Jeremiah 29:13 (NIV)

13 You will seek me and find me when you seek me with all your heart.

            In order for this to happen, you need to bring the real you before God. Don’t pretend to have it all together when you don’t. Don’t pretend to have no doubts when you doubt. Bring your fears, your concerns, your hopes and your dreams to God. Don’t hide.

            Tell the Lord that you are not going to pretend. You are going to trust that he is going to break through with a revelation of who he is. When you see him, you will be obedient to what he shows you. If you seek him you will find him. If you seek him with your whole heart.

            Jesus prayed this prayer on the night he was betrayed. He prayed it in the hearing of his disciples. He prayed it so they would have something profound to fall back on when he was crucified. The full impact of this prayer would not be fully felt until he rose again and they understood what his death would be all about.

            For in the cross, the fulness of the Father’s love was revealed. In The cross, the power of God to forgive sin and break evil was seen.
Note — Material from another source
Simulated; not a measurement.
{"material": "amorphous Si₅₂Al₂₅B₂₃ oxide", "family": "silicate glasses and oxynitrides", "design": {"base": "Si", "second": "B", "second_percent": 23, "third": "Al", "third_percent": 25, "fourth": null, "fourth_percent": 0, "nitrogen": 0}, "nominal_atomic_percent": {"Al": 9.06, "B": 8.33, "O": 63.77, "Si": 18.84}, "method": "One cell of this glass, which learned potentials quenched from the melt and DFT then relaxed. One cell's values scatter about the glass's. Springs kept the hot anions from pairing. So fast a quench leaves more disorder than a real glass has, and the composition may really crystallise or unmix. VASP then calculated the cells in r²SCAN+rVV10 at one k-point, without spin. A cell counts as relaxed if no force is over 0.15 eV/Å. A learned potential proposes how the ions follow a strain or a field, and directions in which it slides are pinned. That can leave one cell's modulus a fifth too high. The moduli are Voigt's averages, an upper bound. Neighbours are counted within 1.32 times the cation's usual distance to its three nearest anions, and their means are over the cations. The mean bond length averages each kind of bond's median. The formation energy is from the elements' crystals and molecules, whose runs had their own cutoff and k-meshes, with no correction. The electrons' responses are plain r²SCAN's. The spectrum is of independent electrons on a finer mesh, with the empty bands raised by HSE06's shift. Tauc's line is fitted where α is 30,000 to 200,000 per cm, and no gap is given where it ends well below the cells' lowest transitions. The index is at 633 nm, from ε∞ in a finite field, with that spectrum's dispersion.", "check_against_measurements": {"summary": "Against measurements on dense films and bulk glasses of oxides and oxynitrides, this method's mean error, and its root-mean-square error in a change, were: density 1% low and 5% (45 cases); Young's modulus 18% low and 21% (29 cases); index 1% high and 3% (34 cases); dielectric constant κ 3% low and 37% (76 cases); Tauc gap 13% low and 23% (31 cases, and 1 with no value). Over amorphous materials of all sorts, they were 1% high and 2% for 50 bond lengths, and 1% high and 13% for 53 coordination numbers. No formation energy or thermal conductivity was compared.", "properties": {"density": {"bar": "met", "least_change_taken_as_resolved": "12%"}, "Young's modulus": {"bar": "missed, with an error in a change of 21% (23% among films), against a bar of 11% and 64% for predicting no change", "least_change_taken_as_resolved": "26%"}, "refractive index": {"bar": "missed, with an error in a change of 4.1% among films, against a bar of 3.5% and 19% for predicting no change", "least_change_taken_as_resolved": "7%"}, "dielectric constant κ": {"bar": "missed, with an error in a change of 37% (45% among films), against a bar of 15% and 90% for predicting no change", "least_change_taken_as_resolved": "57%"}, "Tauc gap": {"bar": "missed, with an error in a change of 23%, against a bar of 9% and 39% for predicting no change", "least_change_taken_as_resolved": "26%"}, "mean bond length": {"bar": "missed, with an error in a change of 2.7% among films, against a bar of 2% and 22% for predicting no change", "least_change_taken_as_resolved": "4%"}, "mean coordination number": {"bar": "missed, with an error in a change of 13% (15% among films), against a bar of 10% and 69% for predicting no change", "least_change_taken_as_resolved": "17%"}}}, "atoms_in_the_cell": {"Al": 10, "B": 8, "O": 65, "Si": 19}, "density_g_per_cm3": 2.331, "youngs_modulus_gpa": 59.588, "mean_coordination": 3.811, "mean_bond_length_angstrom": 1.609, "formation_energy_ev_per_atom": -2.909, "bulk_modulus_gpa": 33.077, "shear_modulus_gpa": 24.833, "failures": [], "structure_from_the_learned_potential": {"cubic_cell_side_angstrom": 11.136, "positions_angstrom": {"Al": [[9.121, 0.242, 1.309], [0.078, 1.533, 0.092], [9.574, 8.323, 8.72], [9.735, 0.39, 9.077], [5.573, 10.368, 9.95], [4.885, 9.275, 1.869], [7.784, 7.245, 4.505], [2.054, 10.142, 0.918], [3.595, 2.454, 5.668], [7.059, 2.89, 2.302]], "B": [[8.231, 2.218, 7.367], [2.625, 9.595, 5.672], [0.944, 1.313, 8.328], [10.684, 4.421, 0.081], [7.053, 9.783, 1.178], [1.532, 4.18, 6.758], [8.125, 3.935, 9.139], [3.888, 4.687, 7.477]], "O": [[3.794, 7.157, 10.589], [8.824, 0.182, 3.337], [9.724, 0.574, 10.846], [5.159, 1.907, 6.117], [8.326, 5.233, 9.449], [6.415, 6.326, 4.876], [8.874, 6.659, 2.957], [6.023, 6.306, 9.637], [6.644, 0.082, 4.916], [1.472, 3.675, 3.079], [7.817, 4.39, 2.126], [10.776, 5.199, 3.986], [5.996, 9.396, 0.365], [10.681, 0.888, 1.957], [7.804, 2.143, 6.071], [9.235, 6.874, 5.391], [6.514, 2.386, 3.798], [0.032, 0.209, 4.648], [10.04, 5.329, 0.924], [10.448, 6.932, 8.305], [7.711, 6.517, 0.568], [4.891, 7.713, 2.563], [3.955, 10.916, 10.176], [3.717, 2.371, 10.325], [5.866, 2.625, 0.804], [1.908, 9.067, 10.703], [3.792, 5.135, 8.738], [2.261, 7.399, 2.658], [5.549, 9.613, 8.413], [0.915, 9.649, 2.151], [4.587, 4.707, 0.005], [8.115, 7.888, 9.488], [8.341, 9.855, 0.972], [2.896, 3.743, 6.965], [3.643, 5.309, 2.524], [0.398, 1.201, 7.085], [2.267, 1.144, 8.602], [1.535, 6.721, 9.57], [10.052, 9.916, 8.629], [10.976, 3.186, 0.505], [11.01, 4.794, 9.938], [7.927, 1.629, 1.272], [2.36, 9.204, 4.4], [4.827, 5.012, 6.576], [6.498, 10.166, 2.457], [8.572, 1.152, 8.084], [3.884, 9.557, 6.182], [3.473, 2.913, 1.711], [0.04, 7.871, 3.886], [10.334, 2.572, 3.955], [3.562, 10.262, 1.72], [6.637, 0.591, 10.254], [0.977, 5.027, 7.613], [8.307, 3.509, 7.881], [0.05, 1.54, 9.319], [5.21, 7.517, 6.915], [0.922, 3.678, 5.665], [7.722, 3.076, 10.154], [3.783, 3.467, 4.317], [1.722, 0.687, 0.095], [2.384, 1.277, 5.354], [1.587, 10.127, 6.403], [3.165, 8.412, 8.397], [3.816, 6.67, 4.764], [7.811, 8.941, 4.297]], "Si": [[2.932, 0.966, 10.084], [5.088, 6.411, 5.75], [7.081, 1.895, 10.996], [0.302, 3.762, 4.165], [3.083, 3.862, 2.97], [1.13, 0.436, 5.847], [7.481, 10.4, 3.853], [3.688, 6.803, 3.132], [8.616, 5.668, 1.611], [4.338, 3.192, 0.413], [0.37, 5.893, 8.865], [2.558, 7.931, 9.823], [4.473, 8.833, 7.522], [1.358, 8.599, 3.266], [10.165, 6.661, 4.12], [10.333, 0.999, 3.545], [6.486, 1.69, 5.255], [4.545, 5.855, 10.016], [7.56, 6.518, 10.075]]}}, "structure_relaxed_by_dft": {"cubic_cell_side_angstrom": 11.12, "positions_angstrom": {"Al": [[9.113, 0.225, 1.307], [0.075, 1.53, 0.093], [9.554, 8.319, 8.696], [9.718, 0.398, 9.057], [5.581, 10.348, 9.928], [4.872, 9.279, 1.874], [7.77, 7.219, 4.499], [2.046, 10.144, 0.926], [3.588, 2.451, 5.666], [7.05, 2.871, 2.288]], "B": [[8.225, 2.242, 7.344], [2.626, 9.579, 5.664], [0.94, 1.313, 8.313], [10.67, 4.418, 0.082], [7.047, 9.755, 1.181], [1.524, 4.172, 6.75], [8.128, 3.944, 9.133], [3.882, 4.67, 7.471]], "O": [[3.779, 7.149, 10.586], [8.808, 0.172, 3.33], [9.707, 0.562, 10.825], [5.149, 1.909, 6.123], [8.319, 5.24, 9.466], [6.399, 6.294, 4.848], [8.856, 6.644, 2.964], [6.01, 6.309, 9.62], [6.638, 0.079, 4.928], [1.469, 3.654, 3.071], [7.812, 4.369, 2.116], [10.773, 5.2, 3.979], [5.981, 9.386, 0.365], [10.67, 0.885, 1.947], [7.792, 2.163, 6.045], [9.212, 6.854, 5.403], [6.486, 2.366, 3.778], [0.037, 0.2, 4.633], [10.023, 5.333, 0.92], [10.424, 6.929, 8.284], [7.683, 6.522, 0.585], [4.87, 7.715, 2.564], [3.964, 10.899, 10.146], [3.706, 2.37, 10.309], [5.872, 2.617, 0.787], [1.911, 9.075, 10.691], [3.782, 5.133, 8.726], [2.237, 7.378, 2.653], [5.569, 9.589, 8.391], [0.898, 9.637, 2.147], [4.587, 4.697, 0.006], [8.105, 7.898, 9.487], [8.336, 9.817, 0.985], [2.888, 3.723, 6.958], [3.63, 5.299, 2.51], [0.391, 1.198, 7.07], [2.265, 1.14, 8.581], [1.523, 6.731, 9.555], [10.035, 9.91, 8.593], [10.961, 3.181, 0.511], [11.003, 4.789, 9.919], [7.921, 1.61, 1.274], [2.358, 9.193, 4.388], [4.819, 4.987, 6.564], [6.485, 10.149, 2.461], [8.57, 1.173, 8.062], [3.889, 9.548, 6.175], [3.493, 2.892, 1.721], [0.032, 7.87, 3.907], [10.311, 2.566, 3.948], [3.55, 10.269, 1.73], [6.65, 0.578, 10.229], [0.991, 5.039, 7.596], [8.295, 3.536, 7.861], [0.048, 1.545, 9.308], [5.199, 7.488, 6.897], [0.91, 3.668, 5.661], [7.746, 3.068, 10.142], [3.769, 3.474, 4.324], [1.722, 0.69, 0.089], [2.385, 1.268, 5.349], [1.584, 10.107, 6.4], [3.175, 8.403, 8.388], [3.793, 6.646, 4.76], [7.794, 8.916, 4.298]], "Si": [[2.933, 0.96, 10.061], [5.077, 6.38, 5.732], [7.094, 1.885, 10.969], [0.296, 3.754, 4.16], [3.079, 3.851, 2.966], [1.127, 0.43, 5.836], [7.465, 10.379, 3.858], [3.672, 6.792, 3.126], [8.6, 5.661, 1.612], [4.342, 3.181, 0.412], [0.368, 5.891, 8.847], [2.553, 7.931, 9.811], [4.484, 8.813, 7.506], [1.345, 8.588, 3.264], [10.149, 6.652, 4.132], [10.315, 0.993, 3.536], [6.471, 1.692, 5.247], [4.534, 5.851, 10.005], [7.542, 6.526, 10.073]]}}, "run_times": ["melt and quench on the learned potential PET-MAD-S 1.6 (with VASP's single points, to correct its pressure), 6 runs (97 to 102 atoms): 2,807 to 11,111 s each on 4 vCPUs (AMD EPYC, Intel Xeon).", "r²SCAN+rVV10 relaxation in VASP, 6 runs (97 to 102 atoms): 293 to 377 s each on 16 vCPUs (AMD EPYC, Intel Xeon).", "r²SCAN response to a field in VASP, 4 runs (97 to 102 atoms): 1,174 to 1,611 s each on 16 vCPUs (AMD EPYC).", "r²SCAN response to a field in VASP (again, by damped steps, as the Born charges had missed their sum rule) (102 atoms): 1,101 s on 16 vCPUs (Intel Xeon).", "r²SCAN+rVV10 force constants in VASP, 4 runs (97 to 102 atoms): 395 to 648 s each on 16 vCPUs (AMD EPYC, Intel Xeon).", "r²SCAN+rVV10 elastic constants in VASP, 6 runs (97 to 102 atoms): 654 to 1,383 s each on 16 vCPUs (AMD EPYC, Intel Xeon).", "HSE06 levels in VASP, 4 runs (97 to 102 atoms): 77 to 162 s each on 16 vCPUs (AMD EPYC, Intel Xeon).", "r²SCAN optical spectrum in VASP, 4 runs (97 to 102 atoms): 360 to 574 s each on 16 vCPUs (AMD EPYC, Intel Xeon)."]}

In the cross was this raw expression of God’s heart towards you.

            Lent is a time when we look at our lives and make sure we are on track with what God wants to do in and through us.

Sermon Questions – John 17:6-8

Introduction

1. What are you giving thanks for this week?

2. What are you praying about this week?

Digging in.

3. Read John 17:1-8 (focusing on 6-8)

4. What does it mean that the Father gave the Son his disciples? – verse 6 (It’s a hard question, but grapple with it.) – reference Colossians 1:13-14.

5. What definition would you give to the word “world,” as Jesus uses it in Verse 6?

6. What is Jesus doing for the disciples in this verse? Explain it in your own words.

7. What does it mean that “they have obeyed your word?” Does that mean that they were perfect?

8. What has happened/ is happening to the disciples in verses 7-8?

Application

9. Explain in your own words the difference between religion and the kind of disciple that Jesus is talking about in these verses?

10. Read Jeremiah 19:13. What does this tell us that we need to do to remain on the course of true discipleship?